## Task details
Using the records below, quote only the span that opens with the line containing "GW (G0W0@PBE) run on Al4PAs3" and closes with the line containing "HSE06@PBE run on SnSSe", exactly and inclusively.

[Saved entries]
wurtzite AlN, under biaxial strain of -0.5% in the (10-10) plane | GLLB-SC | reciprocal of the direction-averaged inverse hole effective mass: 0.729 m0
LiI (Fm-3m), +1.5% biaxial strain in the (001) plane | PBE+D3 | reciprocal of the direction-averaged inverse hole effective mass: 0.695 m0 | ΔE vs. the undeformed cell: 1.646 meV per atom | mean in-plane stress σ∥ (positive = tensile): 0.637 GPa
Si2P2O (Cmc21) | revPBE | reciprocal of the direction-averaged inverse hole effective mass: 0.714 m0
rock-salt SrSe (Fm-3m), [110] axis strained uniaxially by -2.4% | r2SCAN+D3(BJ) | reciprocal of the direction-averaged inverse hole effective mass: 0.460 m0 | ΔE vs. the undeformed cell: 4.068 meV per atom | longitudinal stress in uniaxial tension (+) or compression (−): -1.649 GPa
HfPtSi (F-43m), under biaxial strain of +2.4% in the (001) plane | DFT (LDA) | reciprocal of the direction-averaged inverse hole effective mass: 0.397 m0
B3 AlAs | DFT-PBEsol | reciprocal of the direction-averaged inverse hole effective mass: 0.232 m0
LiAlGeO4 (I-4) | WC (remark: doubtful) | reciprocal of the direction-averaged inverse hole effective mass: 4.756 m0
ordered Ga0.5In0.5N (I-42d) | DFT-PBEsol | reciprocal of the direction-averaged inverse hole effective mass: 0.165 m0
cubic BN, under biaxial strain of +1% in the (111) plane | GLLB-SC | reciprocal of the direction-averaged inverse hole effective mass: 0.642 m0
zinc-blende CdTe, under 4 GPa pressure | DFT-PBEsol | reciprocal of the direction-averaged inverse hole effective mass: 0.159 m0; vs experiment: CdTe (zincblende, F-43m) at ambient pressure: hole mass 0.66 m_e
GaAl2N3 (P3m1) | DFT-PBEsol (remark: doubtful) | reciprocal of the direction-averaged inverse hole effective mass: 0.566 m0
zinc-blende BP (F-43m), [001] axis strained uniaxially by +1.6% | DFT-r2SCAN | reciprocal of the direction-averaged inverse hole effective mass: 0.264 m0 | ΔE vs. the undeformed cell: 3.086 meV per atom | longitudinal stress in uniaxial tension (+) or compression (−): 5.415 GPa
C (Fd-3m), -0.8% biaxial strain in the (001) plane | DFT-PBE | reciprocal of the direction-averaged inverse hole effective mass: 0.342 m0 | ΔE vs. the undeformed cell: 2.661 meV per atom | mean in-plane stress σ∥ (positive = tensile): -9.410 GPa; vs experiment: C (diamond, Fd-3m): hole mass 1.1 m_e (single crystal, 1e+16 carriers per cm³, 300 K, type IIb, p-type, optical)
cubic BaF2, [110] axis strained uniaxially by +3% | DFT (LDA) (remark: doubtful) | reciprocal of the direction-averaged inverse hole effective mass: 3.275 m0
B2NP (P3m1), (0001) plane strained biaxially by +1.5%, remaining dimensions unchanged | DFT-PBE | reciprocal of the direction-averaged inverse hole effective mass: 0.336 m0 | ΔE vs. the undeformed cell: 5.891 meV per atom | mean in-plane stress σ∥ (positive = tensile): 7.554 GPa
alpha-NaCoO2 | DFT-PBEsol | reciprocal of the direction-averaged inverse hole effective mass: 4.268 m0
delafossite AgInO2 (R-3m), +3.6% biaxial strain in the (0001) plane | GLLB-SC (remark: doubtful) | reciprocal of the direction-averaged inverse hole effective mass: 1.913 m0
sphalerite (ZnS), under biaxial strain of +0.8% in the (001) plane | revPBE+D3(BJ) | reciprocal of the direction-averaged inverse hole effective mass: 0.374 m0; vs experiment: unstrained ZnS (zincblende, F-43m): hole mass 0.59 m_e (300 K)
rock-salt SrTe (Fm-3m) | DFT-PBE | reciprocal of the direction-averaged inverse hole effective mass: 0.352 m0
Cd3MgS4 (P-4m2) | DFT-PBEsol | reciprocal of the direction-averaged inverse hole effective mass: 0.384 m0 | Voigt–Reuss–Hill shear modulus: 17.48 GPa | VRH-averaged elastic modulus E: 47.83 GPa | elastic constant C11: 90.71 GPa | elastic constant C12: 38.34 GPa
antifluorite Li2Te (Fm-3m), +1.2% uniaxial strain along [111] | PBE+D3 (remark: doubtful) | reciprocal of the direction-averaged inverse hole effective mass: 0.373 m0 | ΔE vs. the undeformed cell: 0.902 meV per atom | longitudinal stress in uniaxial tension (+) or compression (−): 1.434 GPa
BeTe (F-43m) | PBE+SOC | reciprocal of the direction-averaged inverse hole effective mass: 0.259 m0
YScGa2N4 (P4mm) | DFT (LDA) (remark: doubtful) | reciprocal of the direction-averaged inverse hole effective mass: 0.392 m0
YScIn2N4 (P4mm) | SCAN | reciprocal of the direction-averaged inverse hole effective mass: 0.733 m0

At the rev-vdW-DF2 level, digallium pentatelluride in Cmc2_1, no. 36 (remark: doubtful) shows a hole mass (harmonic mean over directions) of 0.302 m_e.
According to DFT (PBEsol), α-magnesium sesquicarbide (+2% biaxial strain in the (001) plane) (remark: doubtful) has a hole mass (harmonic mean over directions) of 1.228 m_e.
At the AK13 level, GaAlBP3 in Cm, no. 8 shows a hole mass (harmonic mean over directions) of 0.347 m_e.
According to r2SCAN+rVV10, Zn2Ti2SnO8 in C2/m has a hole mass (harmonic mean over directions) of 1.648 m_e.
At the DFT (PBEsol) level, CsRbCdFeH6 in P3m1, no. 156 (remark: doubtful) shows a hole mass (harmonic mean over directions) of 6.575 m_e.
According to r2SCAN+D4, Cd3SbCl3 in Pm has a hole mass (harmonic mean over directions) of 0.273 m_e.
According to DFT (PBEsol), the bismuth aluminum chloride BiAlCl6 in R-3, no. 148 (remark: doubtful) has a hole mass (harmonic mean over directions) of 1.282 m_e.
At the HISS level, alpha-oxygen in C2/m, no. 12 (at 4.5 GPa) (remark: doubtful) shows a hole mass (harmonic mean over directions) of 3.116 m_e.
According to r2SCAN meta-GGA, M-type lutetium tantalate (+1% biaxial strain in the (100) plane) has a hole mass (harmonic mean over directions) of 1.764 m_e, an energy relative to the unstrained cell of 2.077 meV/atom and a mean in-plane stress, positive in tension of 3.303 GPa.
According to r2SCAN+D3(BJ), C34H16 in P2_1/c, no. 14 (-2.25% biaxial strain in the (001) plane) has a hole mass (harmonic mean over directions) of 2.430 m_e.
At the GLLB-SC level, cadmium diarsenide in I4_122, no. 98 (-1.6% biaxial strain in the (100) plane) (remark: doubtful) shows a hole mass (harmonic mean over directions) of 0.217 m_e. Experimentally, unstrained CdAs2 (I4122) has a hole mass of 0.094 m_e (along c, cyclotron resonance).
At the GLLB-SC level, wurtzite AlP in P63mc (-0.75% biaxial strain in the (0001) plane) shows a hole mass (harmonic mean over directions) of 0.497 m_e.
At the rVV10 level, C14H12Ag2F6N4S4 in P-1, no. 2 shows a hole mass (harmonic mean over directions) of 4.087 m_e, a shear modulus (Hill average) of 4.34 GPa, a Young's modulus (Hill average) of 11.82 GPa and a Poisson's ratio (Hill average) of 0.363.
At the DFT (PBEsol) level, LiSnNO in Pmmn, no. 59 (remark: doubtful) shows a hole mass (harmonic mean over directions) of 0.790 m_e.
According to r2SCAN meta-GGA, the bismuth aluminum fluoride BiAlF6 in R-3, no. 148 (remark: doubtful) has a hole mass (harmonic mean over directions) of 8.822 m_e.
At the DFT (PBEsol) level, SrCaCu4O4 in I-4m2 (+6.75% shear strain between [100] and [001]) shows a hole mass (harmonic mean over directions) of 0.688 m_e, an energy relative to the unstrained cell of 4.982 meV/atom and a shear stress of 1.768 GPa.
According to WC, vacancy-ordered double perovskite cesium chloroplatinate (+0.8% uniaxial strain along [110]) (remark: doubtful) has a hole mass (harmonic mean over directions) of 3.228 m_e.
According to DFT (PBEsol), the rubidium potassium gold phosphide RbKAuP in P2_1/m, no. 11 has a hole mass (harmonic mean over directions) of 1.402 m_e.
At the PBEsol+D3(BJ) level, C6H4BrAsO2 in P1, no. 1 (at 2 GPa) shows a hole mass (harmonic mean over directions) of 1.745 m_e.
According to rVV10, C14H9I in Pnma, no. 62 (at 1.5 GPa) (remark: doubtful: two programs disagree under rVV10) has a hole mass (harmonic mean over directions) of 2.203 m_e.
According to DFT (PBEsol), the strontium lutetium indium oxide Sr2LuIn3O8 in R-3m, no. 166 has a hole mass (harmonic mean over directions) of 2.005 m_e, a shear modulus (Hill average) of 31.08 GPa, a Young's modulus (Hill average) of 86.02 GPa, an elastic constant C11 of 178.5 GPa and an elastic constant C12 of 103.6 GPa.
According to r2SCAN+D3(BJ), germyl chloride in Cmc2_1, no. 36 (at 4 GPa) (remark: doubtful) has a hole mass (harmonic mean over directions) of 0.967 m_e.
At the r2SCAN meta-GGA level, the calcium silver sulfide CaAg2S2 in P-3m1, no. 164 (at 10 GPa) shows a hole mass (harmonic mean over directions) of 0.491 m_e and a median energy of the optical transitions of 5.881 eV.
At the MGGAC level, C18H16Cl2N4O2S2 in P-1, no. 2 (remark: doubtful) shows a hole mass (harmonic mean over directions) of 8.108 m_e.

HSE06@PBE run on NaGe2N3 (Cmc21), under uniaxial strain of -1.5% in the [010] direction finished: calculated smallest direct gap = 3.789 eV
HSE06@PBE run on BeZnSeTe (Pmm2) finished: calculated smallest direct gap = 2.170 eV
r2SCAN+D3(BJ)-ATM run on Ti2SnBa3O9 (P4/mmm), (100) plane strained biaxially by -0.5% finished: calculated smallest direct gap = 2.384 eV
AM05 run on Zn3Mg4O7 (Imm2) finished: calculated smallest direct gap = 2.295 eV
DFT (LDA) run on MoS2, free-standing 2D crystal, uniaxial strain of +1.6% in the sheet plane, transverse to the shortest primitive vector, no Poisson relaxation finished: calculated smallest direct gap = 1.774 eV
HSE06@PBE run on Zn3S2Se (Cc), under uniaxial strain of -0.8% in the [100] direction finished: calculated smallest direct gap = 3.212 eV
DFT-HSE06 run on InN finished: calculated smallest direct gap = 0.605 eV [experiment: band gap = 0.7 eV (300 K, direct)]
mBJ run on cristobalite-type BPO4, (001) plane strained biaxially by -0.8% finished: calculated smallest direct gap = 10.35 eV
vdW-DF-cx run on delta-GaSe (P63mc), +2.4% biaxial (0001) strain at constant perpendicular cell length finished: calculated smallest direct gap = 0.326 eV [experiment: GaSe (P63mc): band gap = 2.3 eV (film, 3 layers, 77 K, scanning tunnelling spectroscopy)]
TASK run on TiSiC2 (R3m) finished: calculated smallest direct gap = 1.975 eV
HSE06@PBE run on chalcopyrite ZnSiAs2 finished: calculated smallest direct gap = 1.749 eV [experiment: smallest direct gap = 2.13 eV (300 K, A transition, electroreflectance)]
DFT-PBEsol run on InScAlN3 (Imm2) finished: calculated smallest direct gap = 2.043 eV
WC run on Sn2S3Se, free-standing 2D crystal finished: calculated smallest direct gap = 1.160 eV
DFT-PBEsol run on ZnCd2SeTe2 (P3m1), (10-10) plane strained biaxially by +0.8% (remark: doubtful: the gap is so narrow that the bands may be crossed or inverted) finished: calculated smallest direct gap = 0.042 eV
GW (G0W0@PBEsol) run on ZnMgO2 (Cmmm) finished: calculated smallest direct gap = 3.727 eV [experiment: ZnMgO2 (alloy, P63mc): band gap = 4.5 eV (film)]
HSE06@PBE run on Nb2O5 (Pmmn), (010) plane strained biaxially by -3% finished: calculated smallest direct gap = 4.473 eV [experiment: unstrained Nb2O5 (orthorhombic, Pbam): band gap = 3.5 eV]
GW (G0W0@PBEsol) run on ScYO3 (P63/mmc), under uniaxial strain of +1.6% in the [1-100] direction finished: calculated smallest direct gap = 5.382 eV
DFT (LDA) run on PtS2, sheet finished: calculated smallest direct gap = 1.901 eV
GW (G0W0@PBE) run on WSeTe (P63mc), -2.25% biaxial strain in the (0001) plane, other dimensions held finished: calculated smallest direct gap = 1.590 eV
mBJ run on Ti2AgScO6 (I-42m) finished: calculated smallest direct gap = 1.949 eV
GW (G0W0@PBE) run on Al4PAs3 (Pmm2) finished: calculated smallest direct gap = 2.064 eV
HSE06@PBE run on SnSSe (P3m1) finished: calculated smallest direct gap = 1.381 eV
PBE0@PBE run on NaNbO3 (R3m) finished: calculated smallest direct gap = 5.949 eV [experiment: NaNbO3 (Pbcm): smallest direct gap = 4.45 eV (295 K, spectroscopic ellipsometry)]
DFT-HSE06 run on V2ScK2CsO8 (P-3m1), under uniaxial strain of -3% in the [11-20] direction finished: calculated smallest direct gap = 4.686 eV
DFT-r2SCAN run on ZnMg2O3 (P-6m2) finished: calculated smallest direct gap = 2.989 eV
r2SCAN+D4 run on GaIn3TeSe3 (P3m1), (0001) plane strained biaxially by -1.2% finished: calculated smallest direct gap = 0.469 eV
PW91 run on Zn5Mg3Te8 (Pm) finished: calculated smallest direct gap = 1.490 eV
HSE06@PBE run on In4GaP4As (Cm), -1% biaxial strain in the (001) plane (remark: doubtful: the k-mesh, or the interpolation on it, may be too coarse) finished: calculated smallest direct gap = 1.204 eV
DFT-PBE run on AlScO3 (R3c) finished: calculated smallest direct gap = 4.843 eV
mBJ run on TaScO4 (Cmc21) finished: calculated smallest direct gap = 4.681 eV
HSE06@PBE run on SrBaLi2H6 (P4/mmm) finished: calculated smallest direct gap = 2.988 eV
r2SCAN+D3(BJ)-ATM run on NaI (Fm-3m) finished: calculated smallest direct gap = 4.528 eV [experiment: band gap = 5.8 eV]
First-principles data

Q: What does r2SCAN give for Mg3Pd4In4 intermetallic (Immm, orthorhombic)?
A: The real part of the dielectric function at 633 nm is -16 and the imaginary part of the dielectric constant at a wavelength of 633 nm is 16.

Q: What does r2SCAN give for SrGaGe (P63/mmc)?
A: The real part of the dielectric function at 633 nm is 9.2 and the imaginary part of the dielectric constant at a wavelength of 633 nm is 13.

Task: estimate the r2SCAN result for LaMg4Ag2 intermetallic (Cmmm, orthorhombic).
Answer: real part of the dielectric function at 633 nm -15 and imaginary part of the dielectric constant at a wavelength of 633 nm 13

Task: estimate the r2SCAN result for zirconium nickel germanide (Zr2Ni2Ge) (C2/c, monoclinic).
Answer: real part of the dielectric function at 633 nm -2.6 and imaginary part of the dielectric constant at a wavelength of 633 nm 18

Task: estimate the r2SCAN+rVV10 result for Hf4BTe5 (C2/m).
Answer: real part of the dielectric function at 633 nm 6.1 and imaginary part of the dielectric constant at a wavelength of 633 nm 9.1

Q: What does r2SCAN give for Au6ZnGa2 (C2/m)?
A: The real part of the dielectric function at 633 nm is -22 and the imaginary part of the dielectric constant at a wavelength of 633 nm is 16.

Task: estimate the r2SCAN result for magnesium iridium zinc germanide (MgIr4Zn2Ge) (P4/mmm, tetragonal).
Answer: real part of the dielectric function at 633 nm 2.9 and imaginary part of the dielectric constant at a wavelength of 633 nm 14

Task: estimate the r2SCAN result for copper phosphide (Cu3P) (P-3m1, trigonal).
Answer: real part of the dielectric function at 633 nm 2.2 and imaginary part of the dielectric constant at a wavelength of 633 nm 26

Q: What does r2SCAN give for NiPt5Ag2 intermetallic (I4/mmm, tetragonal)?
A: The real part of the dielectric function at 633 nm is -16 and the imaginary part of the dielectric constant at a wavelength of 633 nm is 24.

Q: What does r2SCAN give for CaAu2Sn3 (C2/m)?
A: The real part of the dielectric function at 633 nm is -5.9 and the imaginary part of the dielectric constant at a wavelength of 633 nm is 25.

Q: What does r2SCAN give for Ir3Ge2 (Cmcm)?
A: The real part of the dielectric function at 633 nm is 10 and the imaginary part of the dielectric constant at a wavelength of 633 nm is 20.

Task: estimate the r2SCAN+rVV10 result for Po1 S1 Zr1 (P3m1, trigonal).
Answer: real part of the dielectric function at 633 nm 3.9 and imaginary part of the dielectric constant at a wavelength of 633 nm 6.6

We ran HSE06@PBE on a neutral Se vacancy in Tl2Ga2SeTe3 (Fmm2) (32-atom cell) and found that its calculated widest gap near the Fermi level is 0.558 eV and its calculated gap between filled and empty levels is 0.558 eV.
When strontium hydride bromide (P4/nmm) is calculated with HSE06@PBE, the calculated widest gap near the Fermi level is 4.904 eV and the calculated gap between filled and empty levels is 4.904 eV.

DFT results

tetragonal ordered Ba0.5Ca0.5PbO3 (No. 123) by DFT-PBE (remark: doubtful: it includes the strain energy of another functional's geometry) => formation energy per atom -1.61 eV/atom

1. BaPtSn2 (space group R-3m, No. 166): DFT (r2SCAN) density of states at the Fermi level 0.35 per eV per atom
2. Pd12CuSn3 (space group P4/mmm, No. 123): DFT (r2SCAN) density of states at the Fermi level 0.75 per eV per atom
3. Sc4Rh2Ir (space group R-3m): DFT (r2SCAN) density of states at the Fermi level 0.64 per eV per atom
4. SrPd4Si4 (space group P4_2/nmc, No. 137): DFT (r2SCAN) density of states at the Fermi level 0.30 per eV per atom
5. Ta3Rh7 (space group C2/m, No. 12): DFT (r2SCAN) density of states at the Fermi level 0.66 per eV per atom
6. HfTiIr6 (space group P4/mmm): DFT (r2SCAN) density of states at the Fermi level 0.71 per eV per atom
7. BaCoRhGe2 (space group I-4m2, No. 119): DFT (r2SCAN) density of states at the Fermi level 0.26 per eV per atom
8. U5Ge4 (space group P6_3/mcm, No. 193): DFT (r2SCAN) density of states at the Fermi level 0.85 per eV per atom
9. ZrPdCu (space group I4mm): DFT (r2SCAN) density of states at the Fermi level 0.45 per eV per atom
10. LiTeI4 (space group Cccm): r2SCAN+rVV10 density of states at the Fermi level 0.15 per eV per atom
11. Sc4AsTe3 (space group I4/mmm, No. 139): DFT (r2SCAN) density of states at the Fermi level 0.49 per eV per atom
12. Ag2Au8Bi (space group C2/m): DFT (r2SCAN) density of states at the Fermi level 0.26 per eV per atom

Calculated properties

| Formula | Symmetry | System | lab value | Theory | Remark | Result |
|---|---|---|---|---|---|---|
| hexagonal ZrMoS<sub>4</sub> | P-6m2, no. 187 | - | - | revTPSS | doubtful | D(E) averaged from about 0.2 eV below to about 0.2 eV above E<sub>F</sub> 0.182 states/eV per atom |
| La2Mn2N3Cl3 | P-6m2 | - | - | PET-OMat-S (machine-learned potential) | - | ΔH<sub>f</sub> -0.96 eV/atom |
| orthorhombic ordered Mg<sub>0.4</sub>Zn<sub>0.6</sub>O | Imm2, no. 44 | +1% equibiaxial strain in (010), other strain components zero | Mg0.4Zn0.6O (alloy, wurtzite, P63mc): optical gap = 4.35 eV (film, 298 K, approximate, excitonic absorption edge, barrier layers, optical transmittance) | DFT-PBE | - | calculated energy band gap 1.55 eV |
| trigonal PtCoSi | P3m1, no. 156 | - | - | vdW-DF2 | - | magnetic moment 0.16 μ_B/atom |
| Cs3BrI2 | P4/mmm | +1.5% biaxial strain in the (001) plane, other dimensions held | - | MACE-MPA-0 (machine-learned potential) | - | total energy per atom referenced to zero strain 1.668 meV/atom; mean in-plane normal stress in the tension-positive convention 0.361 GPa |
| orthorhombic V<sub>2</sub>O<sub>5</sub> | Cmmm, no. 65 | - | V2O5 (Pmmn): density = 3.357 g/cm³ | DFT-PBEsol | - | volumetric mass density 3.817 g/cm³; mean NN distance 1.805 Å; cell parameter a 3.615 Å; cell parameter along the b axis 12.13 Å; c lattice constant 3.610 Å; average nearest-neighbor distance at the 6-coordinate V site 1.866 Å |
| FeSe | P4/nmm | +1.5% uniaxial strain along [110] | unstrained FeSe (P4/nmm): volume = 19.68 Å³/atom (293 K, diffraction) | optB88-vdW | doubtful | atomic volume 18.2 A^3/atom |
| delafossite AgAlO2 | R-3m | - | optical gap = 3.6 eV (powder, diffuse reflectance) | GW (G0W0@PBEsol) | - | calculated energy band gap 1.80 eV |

## Exercise output
GW (G0W0@PBE) run on Al4PAs3 (Pmm2) finished: calculated smallest direct gap = 2.064 eV
HSE06@PBE run on SnSSe (P3m1) finished: calculated smallest direct gap = 1.381 eV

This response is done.